§ **WHAT YOU HAVE TO DO**
Collect all lines below with the string "zinc".

DATASET ENTRIES Start Marker

Calculated properties

We ran r2SCAN+D3(BJ) on C3H9ClSi (space group P21/m) (+1% biaxial strain in the (100) plane) (remark: doubtful) and found that its harmonic average of the effective mass of holes over crystal directions is 2.130 m₀.
We ran r2SCAN on Co₂Pt₂Ni₃Al₇ intermetallic (space group #123) (+1% isotropic strain within the (001) plane) and found that its DOS within ~0.4 eV of E_F is 0.452 states/eV per atom.
We ran MACE-MPA-0 (machine-learned potential) on CoVAl (space group I4mm) and found that its cell volume per atom is 12.4 Å3/atom.
When LaMnSiN (space group P4/nmm) (spins alternating (110) planes) is calculated with r2SCAN, the DOS within ~0.4 eV of E_F is 0.324 states/eV per atom, the maximum site-projected spin moment is 2.733 μB and the energy referenced to the solution from a ferromagnetic initial guess is -56.48 meV per Mn atom.
We ran PBEsol on MnPtCoGe (space group F-43m) and found that its DOS within ~0.2 eV of E_F is 0.956 states/eV per atom, its ⟨v_F⟩ is 2.608 10⁵ m/s, its spin polarization near the Fermi level is -54.10 % and its maximum site-projected spin moment is 3.559 μB.
We ran r2SCAN on ordered Hf₂Te₂.₅S₀.₅ (space group #12) and found that its ρ_calc is 8.837 g cm⁻³, its nearest-neighbor distance averaged over all atoms is 2.694 Å, its unit cell dimension b is 3.869 Å, its c-axis lattice parameter is 7.918 Å and its angle β between the conventional lattice vectors a and c is 102.5 degrees.
When Ba₅In intermetallic (space group #123) (uniaxial [100] strain of -1%) is calculated with PET-OMat-S (machine-learned potential), the energy difference ΔE with respect to the unstrained lattice is 0.337 meV per atom and the uniaxial stress (tension positive) is -0.196 GPa.
When HgPbBaO₂Cl₂ (space group #8) is calculated with r2SCAN, the m_e* is 0.88 m₀.
When cubic CsPbCl3 (space group Pm-3m) is calculated with PBEsol, the lattice parameter a is 5.604 Å, the ρ_calc is 4.212 g cm⁻³, the nearest-neighbor distance averaged over all atoms is 3.034 Å, the minimum first-shell distance around Cs is 3.963 Å and the longest center-to-vertex distance in the Cs coordination polyhedron is 3.963 Å. Experimentally, CsPbCl3 (Pm-3m) has a = 5.605 Å (perovskite, high-temperature form, above 47 C) and a density of 4.168 g/cm³ (cubic perovskite, 323 K, X-ray).
We ran SOGGA on a two-dimensional (2D) nanosheet of ReWSeS₃ (remark: doubtful) and found that its E_vac − E_F is 4.06 eV.
When MnRh5Cu2 (space group I4/mmm) (+1.6% biaxial strain in the (100) plane) is calculated with r2SCAN, the c-axis lattice parameter is 14.89 Å, the ρ_calc is 10.79 g cm⁻³, the nearest-neighbor distance averaged over all atoms is 2.627 Å, the minimum first-shell distance around Rh is 2.618 Å, the longest center-to-vertex distance in the Rh coordination polyhedron is 2.703 Å and the strain along the (100) plane normal is -1.816 %.
We ran BLYP on PdRhLa₂B₂N₂ (space group #115) and found that its cell volume per atom is 15.1 Å3/atom.
We ran PBEsol on BiPTe (space group #62) (remark: without LO-TO splitting) and found that its highest optical phonon frequency at Γ is 331 cm-1.
When HfTi₂Cr₂N₅ (hafnium titanium chromium nitride) (space group #160) is calculated with SevenNet-l3i5 (machine-learned potential), the cell volume per atom is 9.7 Å3/atom.
We ran Stillinger-Weber (force field) on ordered Cd₀.₈₇₅Hg₀.₁₂₅Se₀.₁₂₅Te₀.₈₇₅ (space group #160) and found that its lowest zone-centre optic mode frequency (negative when imaginary) is 18.87 cm-1.
We ran PBEsol on MgZn₅Se₆ (magnesium zinc selenide) (space group #155) and found that its cell volume per atom is 22.8 Å3/atom.
When zincblende ZnSe (initialized as B3 (zinc blende)) is calculated with PBEsol, the computed band gap is 1.24 eV. Experiment gives it a band gap of 2.58 eV (298 K).
We ran B3LYP on BaGe₃O₄ (space group #190) (+2.4% isotropic strain within the (10-10) plane) and found that its computed direct band gap is 3.768 eV.
When fcc Fe (space group #225) (-1.5% [110] uniaxial strain, lateral dimensions fixed) is calculated with MS-B86bl, the net magnetization is 2.69 μB per atom. In the lab, Fe (fcc, Fm-3m) shows a saturation moment per atom of 2.5 μB (film, metastable fcc, epitaxial, high-spin, lattice constant 3.65 A).
When Ca₂LaAg₂In₇ intermetallic (space group #166) is calculated with PBEsol, the cell volume per atom is 24.3 Å3/atom.
When ordered AgGe₀.₅Si₀.₅Te₂ (space group #42) is calculated with PET-OMat-S (machine-learned potential), the polycrystalline shear modulus in the Voigt-Reuss-Hill approximation is 9.88 GPa, the Young's modulus (Voigt–Reuss–Hill average) is 26.77 GPa, the Poisson's ratio (Voigt–Reuss–Hill average) is 0.355, the isotropic aggregate V_P is 2.856 km s⁻¹, the polycrystalline shear wave velocity is 1.356 km s⁻¹ and the Debye temperature from elastic constants is 143.2 K.
When LaRuC₂ (lanthanum ruthenium carbide) (space group #76) is calculated with r2SCAN, the ρ_calc is 7.299 g cm⁻³, the nearest-neighbor distance averaged over all atoms is 1.904 Å, the lattice parameter a is 3.972 Å, the c-axis lattice parameter is 15.23 Å and the minimum Ru–neighbor distance d_min is 2.022 Å.
We ran LDA on FeS₆F₂ (space group #2) (ferromagnetic) and found that its computed band gap is 0.27 eV.
When SrRuSn₃ intermetallic (space group #107) is calculated with SCAN+rVV10 (remark: doubtful: it includes the strain energy of another functional's geometry), the ΔE_f is -0.43 eV atom⁻¹.
We ran OFR2 on URh₂Ge₂ (uranium rhodium germanide) (space group #139) and found that its DOS within ~0.4 eV of E_F is 0.876 states/eV per atom and its maximum site-projected spin moment is 2.273 μB.
When Pb₂BeCd₃Se₆ (lead beryllium cadmium selenide) (space group #156) is calculated with r2SCAN, the ΔE_f is -0.58 eV atom⁻¹.
We ran PBEsol on Hf3TiP4 (space group P-6m2) (P-6m2 order with 50% unlike pairs) and found that its DOS within ~0.4 eV of E_F is 0.301 states/eV per atom and its energy per atom referenced to the P3m1 atomic arrangement is -0.130 meV per atom.
We ran rev-vdW-DF2 on SbGaCl₆ (space group #5) and found that its cell volume per atom is 26.3 Å3/atom. As measured, SbGaCl6 (P21/c) has a volume of 29.48 Å³/atom (diffraction).
We ran PBEsol on AgAu₂Pb intermetallic (space group #36) (-0.75% isotropic strain within the (100) plane) and found that its cell volume per atom is 20.0 Å3/atom.
When Hf₄MnFe₃ intermetallic (space group #123) is calculated with HSE06, the net magnetization is 0.08 μB per atom.
When Li₇Cu intermetallic (space group #69) (with the lattice vectors of Au₇Cu) is calculated with MACE-MPA-0 (machine-learned potential), the polycrystalline shear modulus in the Voigt-Reuss-Hill approximation is 6.03 GPa, the Young's modulus (Voigt–Reuss–Hill average) is 16.47 GPa, the Poisson's ratio (Voigt–Reuss–Hill average) is 0.364, the isotropic aggregate V_P is 4.607 km s⁻¹, the polycrystalline shear wave velocity is 2.127 km s⁻¹ and the Debye temperature from elastic constants is 275.1 K.
When AgBi₃O₆ (silver bismuth oxide) (space group #10) (with the lattice vectors of CuBi₃O₆) is calculated with PBEsol (remark: doubtful), the m_e* is 1.18 m₀.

DATASET ENTRIES End Marker

§ **EXERCISE OUTPUT**
We ran PBEsol on MgZn₅Se₆ (magnesium zinc selenide) (space group #155) and found that its cell volume per atom is 22.8 Å3/atom.
When zincblende ZnSe (initialized as B3 (zinc blende)) is calculated with PBEsol, the computed band gap is 1.24 eV. Experiment gives it a band gap of 2.58 eV (298 K).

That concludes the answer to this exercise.